The awesome Norm at Norm 2.0 has a fun weekly feature where he invites fellow bloggers to share unique doors we happen to find on our travels.
I literally stumbled upon the door you see in the above photo. I hadn’t planned on walking in this particular area. However, I decided to go a little bit farther on my walk when I saw this incredibly interesting door.
At first I thought, gee, this is an interesting poster of books set against the door. However, after doing some research I discovered this building houses the “Monastery Hill Bindery” (I do believe the books are real)!
Ernst Hertzberg was a young child in Germany in the mid-1800’s when he used to play among the ruins of an old monastery. Interested in the book binding and scribing that used to take place at the monastery, Ernst pursued bookbinding as a career.
When he and his family immigrated to the United States in the late-1800’s, Ernst obtained a position with Ringer Book Bindery in Chicago. In 1902 the company moved to the location of the building in my photo. Eventually Ernst was able to afford the business and named it the “Monastery Hill Bindery”, which was in recognition of the inspiration he gained from his early interest in monastery book binding.
Ernst was able to afford the purchase of the company in part because of an incredible book binding project he completed. After purchasing over 150 letters between Napoleon Bonaparte and his generals, friends, and dignitaries, Ernst bound them (including maps of Napoleon’s battle plans, and over 4,000 copper and steel engravings of significant events, people, and places in Napoleon’s life) into a magnificent set of books. Today this collection is worth approximately $300,000.

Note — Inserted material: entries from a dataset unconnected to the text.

Relaxed point defects in Dy3GaO6 (Cmc21)

Each is one defect in a periodic cell, named by the atoms that it adds and removes. Nearby atoms may have rearranged, and its site needn't be the most stable one. Unless it was free, the lattice is the bulk crystal's, which may come from another functional.

One O vacancy (Dy24Ga8O47, charge +2), loosely relaxed in r2SCAN:
79
Lattice="-8.8279 0 5.3995 -8.8279 0 -5.3995 0 -11.0648 0" pbc="T T T"
Ga -8.83 -3.33 -4.968
O -8.772 -5.037 -4.194
O -8.834 -7.913 -4.113
O -10.272 -2.64 -3.993
O -7.484 -2.394 -4.01
O -10.058 -10.887 -3.904
Dy -8.993 -1.285 -2.567
Dy -11.514 -9.897 -2.465
Dy -6.012 -9.813 -2.367
Dy -10.521 -4.437 -2.442
Dy -7.096 -4.376 -2.448
Ga -8.822 -7.67 -2.285
Ga -13.178 -2.156 -2.335
Ga -4.412 -2.123 -2.292
O -8.827 -5.969 -1.51
O -13.245 -0.467 -1.522
O -4.409 -0.402 -1.53
O -13.246 -8.714 -1.426
O -4.425 -8.671 -1.391
O -8.833 -3.188 -1.369
O -7.418 -0.171 -1.442
O -10.207 -8.478 -1.323
O -7.421 -8.451 -1.313
O -14.592 -2.929 -1.346
O -11.801 -2.926 -1.335
O -5.813 -2.902 -1.334
O -3.007 -2.882 -1.319
O -11.821 -5.754 -1.227
O -14.652 -5.718 -1.23
O -5.837 -5.703 -1.23
O -3.015 -5.697 -1.227
O -10.28 -0.193 -1.193
Dy -8.834 -9.932 -0.024
Dy -13.202 -4.45 -0.019
Dy -4.421 -4.393 -0.001
Dy -14.856 -1.299 0.11
Dy -15.957 -6.667 0.244
Dy -7.115 -6.7 0.245
Dy -1.717 -6.653 0.246
Dy -6.127 -1.178 0.207
Dy -2.688 -1.164 0.239
Dy -10.548 -6.735 0.251
Dy -11.524 -1.21 0.274
Ga -13.32 -8.951 0.392
Ga -4.387 -8.939 0.439
Ga -8.81 -3.427 0.453
O -13.443 -10.661 1.184
O -4.344 -10.649 1.188
O -8.811 -5.127 1.219
O -4.429 -2.366 1.25
O -8.839 -7.94 1.273
O -13.231 -2.424 1.288
O -14.728 -8.207 1.388
O -11.919 -8.182 1.355
O -5.801 -8.174 1.383
O -2.975 -8.161 1.364
O -10.196 -2.608 1.405
O -7.416 -2.608 1.382
O -10.256 -10.89 1.47
O -7.409 -10.906 1.469
O -11.802 -5.368 1.48
O -5.823 -5.362 1.473
O -3.004 -5.358 1.475
O -14.642 -5.344 1.466
Dy -4.42 -6.673 2.692
Dy -13.236 -6.633 2.692
Dy -8.833 -1.125 2.704
Dy -11.533 -9.889 2.913
Dy -7.115 -4.382 2.941
Dy -6.142 -9.88 2.963
Dy -10.536 -4.352 2.96
Ga -8.831 -7.602 3.075
O -8.846 -5.93 3.91
O -10.246 -8.415 4.03
O -7.459 -8.41 4.046
O -8.8 -3.099 4.009
O -10.267 -0.135 4.159
O -7.442 -0.086 4.389
Dy -8.983 -9.797 5.282

One O vacancy (Dy24Ga8O47), loosely relaxed in r2SCAN:
79
Lattice="-8.8279 0 5.3995 -8.8279 0 -5.3995 0 -11.0648 0" pbc="T T T"
Ga -8.82 -3.383 -4.994
O -8.817 -5.088 -4.213
O -8.836 -7.899 -4.119
O -10.232 -2.623 -4.032
O -7.434 -2.577 -4.027
O -10.213 -10.89 -3.921
Dy -8.869 -1.165 -2.686
Dy -11.531 -9.9 -2.456
Dy -10.53 -4.376 -2.459
Dy -7.118 -4.365 -2.46
Dy -6.118 -9.896 -2.427
Ga -8.817 -7.679 -2.294
Ga -13.239 -2.133 -2.292
Ga -4.426 -2.126 -2.288
O -8.823 -5.967 -1.521
O -13.243 -0.429 -1.51
O -4.421 -0.42 -1.501
O -13.242 -8.681 -1.409
O -4.398 -8.667 -1.41
O -8.824 -3.159 -1.403
O -10.218 -8.454 -1.326
O -7.424 -8.452 -1.315
O -14.639 -2.927 -1.339
O -11.84 -2.918 -1.333
O -5.817 -2.914 -1.318
O -3.02 -2.906 -1.327
O -7.416 -0.171 -1.263
O -14.655 -5.717 -1.231
O -11.825 -5.717 -1.233
O -5.83 -5.706 -1.231
O -3.004 -5.698 -1.229
O -10.248 -0.173 -1.217
Dy -8.83 -9.935 -0.006
Dy -13.238 -4.405 -0.016
Dy -4.417 -4.397 -0.009
Dy -15.948 -6.695 0.247
Dy -10.537 -6.705 0.241
Dy -7.121 -6.697 0.241
Dy -1.712 -6.692 0.239
Dy -14.915 -1.178 0.248
Dy -11.527 -1.172 0.248
Dy -6.124 -1.163 0.244
Dy -2.704 -1.162 0.245
Ga -13.257 -8.94 0.416
Ga -4.412 -8.934 0.411
Ga -8.819 -3.405 0.417
O -13.238 -10.649 1.195
O -4.403 -10.637 1.195
O -8.824 -5.112 1.184
O -8.829 -7.924 1.287
O -13.232 -2.4 1.291
O -4.419 -2.38 1.284
O -11.849 -8.155 1.368
O -5.81 -8.153 1.377
O -14.641 -8.142 1.385
O -3.012 -8.149 1.373
O -10.215 -2.614 1.377
O -7.426 -2.614 1.377
O -10.234 -10.891 1.48
O -7.409 -10.891 1.484
O -11.824 -5.358 1.468
O -5.828 -5.355 1.469
O -3 -5.353 1.47
O -14.652 -5.347 1.469
Dy -13.241 -6.663 2.69
Dy -4.415 -6.665 2.686
Dy -8.823 -1.128 2.706
Dy -11.539 -9.896 2.943
Dy -10.541 -4.359 2.941
Dy -7.123 -4.373 2.943
Dy -6.124 -9.896 2.959
Ga -8.83 -7.658 3.107
O -8.834 -5.954 3.885
O -8.829 -3.14 3.983
O -10.23 -8.441 4.069
O -7.431 -8.44 4.068
O -10.246 -0.172 4.176
O -7.418 -0.163 4.236
Dy -8.851 -9.908 5.382

One O vacancy (Dy24Ga8O47, charge +1, atomic moments summing to 0.6 μB), relaxed in r2SCAN:
79
Lattice="-8.8279 0 5.3995 -8.8279 0 -5.3995 0 -11.0648 0" pbc="T T T"
Ga -8.827 -3.359 -4.982
O -8.798 -5.066 -4.206
O -8.833 -7.911 -4.112
O -10.246 -2.624 -4.009
O -7.454 -2.503 -4.018
O -10.155 -10.891 -3.915
Dy -8.909 -1.208 -2.635
Dy -11.527 -9.896 -2.461
Dy -7.113 -4.367 -2.454
Dy -6.07 -9.859 -2.417
Dy -10.529 -4.397 -2.449
Ga -8.823 -7.668 -2.288
Ga -13.223 -2.142 -2.304
Ga -4.417 -2.13 -2.288
O -8.828 -5.962 -1.514
O -13.249 -0.442 -1.513
O -4.419 -0.416 -1.521
O -13.242 -8.691 -1.418
O -4.425 -8.68 -1.407
O -8.834 -3.155 -1.392
O -10.215 -8.464 -1.325
O -7.422 -8.451 -1.323
O -14.631 -2.912 -1.325
O -11.833 -2.924 -1.333
O -5.815 -2.911 -1.326
O -3.015 -2.9 -1.32
O -7.411 -0.169 -1.324
O -14.654 -5.71 -1.23
O -11.827 -5.731 -1.228
O -5.836 -5.706 -1.231
O -3.01 -5.706 -1.228
O -10.259 -0.186 -1.211
Dy -8.831 -9.93 -0.013
Dy -13.224 -4.42 -0.014
Dy -4.419 -4.399 -0.006
Dy -15.955 -6.682 0.243
Dy -10.54 -6.713 0.248
Dy -7.12 -6.697 0.246
Dy -1.711 -6.674 0.245
Dy -14.889 -1.223 0.189
Dy -6.123 -1.172 0.23
Dy -2.701 -1.166 0.246
Dy -11.527 -1.189 0.258
Ga -13.271 -8.941 0.402
Ga -4.404 -8.936 0.42
Ga -8.818 -3.411 0.429
O -13.314 -10.651 1.184
O -4.38 -10.645 1.186
O -8.819 -5.115 1.197
O -8.834 -7.931 1.284
O -13.233 -2.407 1.292
O -4.425 -2.379 1.276
O -14.672 -8.169 1.377
O -11.871 -8.163 1.366
O -5.808 -8.161 1.377
O -2.998 -8.155 1.365
O -10.211 -2.614 1.388
O -7.423 -2.612 1.379
O -10.243 -10.891 1.474
O -7.411 -10.899 1.476
O -11.82 -5.361 1.474
O -5.828 -5.357 1.472
O -3.001 -5.355 1.473
O -14.651 -5.346 1.47
Dy -13.242 -6.654 2.69
Dy -4.418 -6.667 2.687
Dy -8.829 -1.132 2.704
Dy -11.542 -9.897 2.928
Dy -7.123 -4.372 2.943
Dy -6.129 -9.886 2.954
Dy -10.538 -4.361 2.951
Ga -8.83 -7.643 3.097
O -8.841 -5.949 3.893
O -8.821 -3.124 3.996
O -10.23 -8.444 4.064
O -7.439 -8.43 4.062
O -10.257 -0.159 4.169
O -7.433 -0.134 4.284
Dy -8.908 -9.865 5.336

One O vacancy (Dy24Ga8O47, charge +2), relaxed in HSE06:
79
Lattice="-8.8279 0 5.3995 -8.8279 0 -5.3995 0 -11.0648 0" pbc="T T T"
Ga -8.827 -3.322 -4.97
O -8.767 -5.022 -4.195
O -8.839 -7.905 -4.113
O -10.265 -2.633 -3.994
O -7.486 -2.381 -4.021
O -10.066 -10.885 -3.905
Dy -8.988 -1.283 -2.57
Dy -11.516 -9.897 -2.465
Dy -6.001 -9.806 -2.358
Dy -10.517 -4.44 -2.444
Dy -7.1 -4.374 -2.448
Ga -8.821 -7.678 -2.286
Ga -13.176 -2.164 -2.335
Ga -4.414 -2.12 -2.29
O -8.829 -5.982 -1.515
O -13.246 -0.482 -1.523
O -4.408 -0.407 -1.524
O -13.247 -8.72 -1.418
O -4.42 -8.674 -1.375
O -8.836 -3.194 -1.371
O -14.584 -2.941 -1.351
O -7.413 -0.17 -1.431
O -10.202 -8.486 -1.325
O -7.424 -8.455 -1.31
O -11.807 -2.941 -1.34
O -5.806 -2.909 -1.334
O -3.013 -2.885 -1.321
O -11.823 -5.752 -1.226
O -14.654 -5.718 -1.225
O -5.84 -5.704 -1.231
O -3.014 -5.694 -1.226
O -10.279 -0.195 -1.194
Dy -8.835 -9.93 -0.026
Dy -13.204 -4.45 -0.017
Dy -4.421 -4.396 -0.006
Dy -14.846 -1.303 0.097
Dy -15.963 -6.667 0.25
Dy -10.549 -6.737 0.249
Dy -7.119 -6.7 0.247
Dy -1.719 -6.653 0.244
Dy -6.124 -1.188 0.212
Dy -2.69 -1.166 0.237
Dy -11.519 -1.22 0.266
Ga -13.323 -8.949 0.4
Ga -8.811 -3.43 0.449
Ga -4.385 -8.93 0.453
O -13.464 -10.654 1.182
O -4.339 -10.639 1.186
O -8.808 -5.12 1.219
O -8.844 -7.93 1.28
O -13.224 -2.415 1.291
O -4.424 -2.363 1.251
O -14.721 -8.192 1.392
O -11.922 -8.178 1.355
O -5.797 -8.161 1.387
O -2.977 -8.148 1.37
O -10.19 -2.607 1.401
O -7.423 -2.608 1.377
O -10.261 -10.892 1.468
O -7.408 -10.907 1.469
O -11.803 -5.37 1.479
O -5.825 -5.36 1.473
O -3.002 -5.357 1.474
O -14.64 -5.344 1.471
Dy -4.422 -6.666 2.688
Dy -13.232 -6.632 2.692
Dy -8.836 -1.13 2.698
Dy -11.537 -9.888 2.911
Dy -7.12 -4.382 2.939
Dy -6.142 -9.87 2.963
Dy -10.534 -4.354 2.96
Ga -8.831 -7.61 3.083
O -8.848 -5.94 3.907
O -10.245 -8.424 4.031
O -7.462 -8.413 4.049
O -8.804 -3.105 4.008
O -10.27 -0.132 4.157
O -7.436 -0.083 4.378
Dy -8.981 -9.801 5.278

One O vacancy (Dy24Ga8O47, charge +1, atomic moments summing to 0.6 μB), loosely relaxed in HSE06:
79
Lattice="-8.8279 0 5.3995 -8.8279 0 -5.3995 0 -11.0648 0" pbc="T T T"
Ga -8.827 -3.359 -4.979
O -8.797 -5.059 -4.203
O -8.836 -7.902 -4.115
O -10.242 -2.62 -4.007
O -7.459 -2.494 -4.024
O -10.162 -10.889 -3.916
Dy -8.911 -1.205 -2.641
Dy -11.526 -9.897 -2.46
Dy -10.53 -4.402 -2.45
Dy -7.112 -4.368 -2.455
Dy -6.072 -9.862 -2.412
Ga -8.821 -7.679 -2.289
Ga -13.217 -2.149 -2.308
Ga -4.421 -2.125 -2.288
O -8.828 -5.977 -1.517
O -13.251 -0.458 -1.512
O -4.418 -0.419 -1.516
O -13.243 -8.702 -1.413
O -4.426 -8.691 -1.403
O -8.836 -3.161 -1.394
O -10.209 -8.474 -1.326
O -7.424 -8.458 -1.32
O -14.62 -2.915 -1.325
O -11.835 -2.934 -1.332
O -5.811 -2.916 -1.328
O -3.023 -2.902 -1.323
O -7.413 -0.173 -1.32
O -14.656 -5.71 -1.227
O -11.826 -5.733 -1.227
O -5.837 -5.707 -1.231
O -3.008 -5.704 -1.227
O -10.259 -0.192 -1.213
Dy -8.829 -9.935 -0.016
Dy -13.223 -4.424 -0.016
Dy -4.421 -4.4 -0.01
Dy -15.952 -6.685 0.248
Dy -10.54 -6.716 0.246
Dy -7.119 -6.698 0.245
Dy -1.716 -6.675 0.244
Dy -14.886 -1.222 0.182
Dy -6.125 -1.175 0.23
Dy -2.7 -1.166 0.243
Dy -11.522 -1.192 0.258
Ga -13.274 -8.937 0.409
Ga -4.404 -8.931 0.427
Ga -8.821 -3.409 0.429
O -13.314 -10.643 1.185
O -4.379 -10.635 1.188
O -8.819 -5.106 1.199
O -8.834 -7.921 1.286
O -13.231 -2.396 1.29
O -4.422 -2.37 1.274
O -14.666 -8.16 1.386
O -11.876 -8.158 1.366
O -5.804 -8.154 1.379
O -3.003 -8.147 1.368
O -10.206 -2.607 1.388
O -7.431 -2.608 1.376
O -10.245 -10.89 1.473
O -7.408 -10.897 1.476
O -11.817 -5.36 1.474
O -5.83 -5.355 1.473
O -3.001 -5.354 1.473
O -14.649 -5.345 1.471
Dy -4.42 -6.663 2.686
Dy -13.239 -6.647 2.689
Dy -8.828 -1.128 2.699
Dy -11.539 -9.896 2.925
Dy -7.121 -4.37 2.945
Dy -6.133 -9.884 2.958
Dy -10.54 -4.358 2.951
Ga -8.83 -7.639 3.098
O -8.842 -5.953 3.895
O -8.822 -3.131 3.998
O -10.223 -8.451 4.062
O -7.448 -8.433 4.06
O -10.259 -0.153 4.167
O -7.434 -0.131 4.28
Dy -8.911 -9.867 5.332

One O vacancy (Dy24Ga8O47), loosely relaxed in HSE06:
79
Lattice="-8.8279 0 5.3995 -8.8279 0 -5.3995 0 -11.0648 0" pbc="T T T"
Ga -8.822 -3.377 -4.987
O -8.816 -5.077 -4.211
O -8.837 -7.894 -4.12
O -10.229 -2.613 -4.025
O -7.438 -2.567 -4.025
O -10.217 -10.888 -3.921
Dy -8.873 -1.162 -2.686
Dy -11.534 -9.897 -2.454
Dy -10.531 -4.379 -2.457
Dy -7.119 -4.365 -2.457
Dy -6.117 -9.898 -2.43
Ga -8.822 -7.688 -2.293
Ga -13.237 -2.142 -2.289
Ga -4.427 -2.121 -2.289
O -8.823 -5.982 -1.521
O -13.242 -0.444 -1.511
O -4.416 -0.424 -1.501
O -13.243 -8.689 -1.405
O -4.401 -8.678 -1.408
O -8.827 -3.166 -1.402
O -10.218 -8.462 -1.325
O -7.426 -8.459 -1.319
O -14.631 -2.936 -1.334
O -11.843 -2.926 -1.329
O -5.81 -2.92 -1.323
O -3.028 -2.909 -1.332
O -7.416 -0.175 -1.263
O -14.655 -5.719 -1.228
O -11.825 -5.719 -1.23
O -5.83 -5.711 -1.232
O -3.003 -5.698 -1.23
O -10.251 -0.176 -1.216
Dy -8.828 -9.935 -0.012
Dy -13.236 -4.412 -0.018
Dy -4.418 -4.4 -0.014
Dy -15.947 -6.697 0.249
Dy -10.535 -6.705 0.242
Dy -7.121 -6.697 0.242
Dy -1.712 -6.689 0.24
Dy -14.912 -1.181 0.248
Dy -6.119 -1.167 0.242
Dy -2.706 -1.163 0.243
Dy -11.527 -1.171 0.254
Ga -13.258 -8.937 0.418
Ga -4.412 -8.929 0.414
Ga -8.822 -3.401 0.419
O -13.237 -10.641 1.189
O -4.403 -10.627 1.192
O -8.823 -5.102 1.186
O -8.829 -7.914 1.289
O -13.231 -2.391 1.291
O -4.416 -2.374 1.287
O -14.635 -8.135 1.387
O -11.854 -8.147 1.366
O -5.806 -8.145 1.375
O -3.016 -8.142 1.372
O -10.211 -2.608 1.378
O -7.431 -2.609 1.375
O -10.231 -10.889 1.477
O -7.407 -10.891 1.482
O -11.821 -5.355 1.469
O -5.828 -5.354 1.471
O -3.002 -5.351 1.471
O -14.652 -5.345 1.469
Dy -13.238 -6.657 2.686
Dy -4.416 -6.662 2.684
Dy -8.822 -1.127 2.7
Dy -11.54 -9.896 2.936
Dy -10.539 -4.358 2.945
Dy -7.121 -4.373 2.944
Dy -6.122 -9.895 2.959
Ga -8.832 -7.659 3.108
O -8.832 -5.961 3.886
O -8.827 -3.146 3.989
O -10.229 -8.445 4.066
O -7.441 -8.447 4.067
O -10.246 -0.169 4.172
O -7.416 -0.165 4.235
Dy -8.853 -9.912 5.375

F in place of one O atom (Dy24FGa8O47, charge -1), relaxed in r2SCAN:
80
Lattice="-8.8279 0 5.3995 -8.8279 0 -5.3995 0 -11.0648 0" pbc="T T T"
Ga -8.831 -3.396 -5
O -8.922 -7.903 -4.282
O -8.819 -5.093 -4.22
O -10.243 -2.617 -4.056
O -10.262 -10.883 -3.957
O -7.422 -10.88 -3.951
O -7.435 -2.618 -4.034
Dy -13.233 -6.639 -2.704
Dy -8.847 -1.132 -2.738
Dy -11.495 -9.833 -2.482
Dy -6.182 -9.839 -2.471
Dy -10.513 -4.396 -2.47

Fast-forward to present day; the company no longer binds books but manufactures luxury items for high-end hotels and restaurants. I am so grateful to have found this door because it enabled me to read about the fascinating history behind the door (literally and figuratively). Oh, I must tell you that I read that a lot of the old bookbinding machines are still used today for creating products (guest services lists, restaurant menus).
Be sure to keep noticing doors; you never know what you might find, and in my case, finding a door that lead to bookbinding!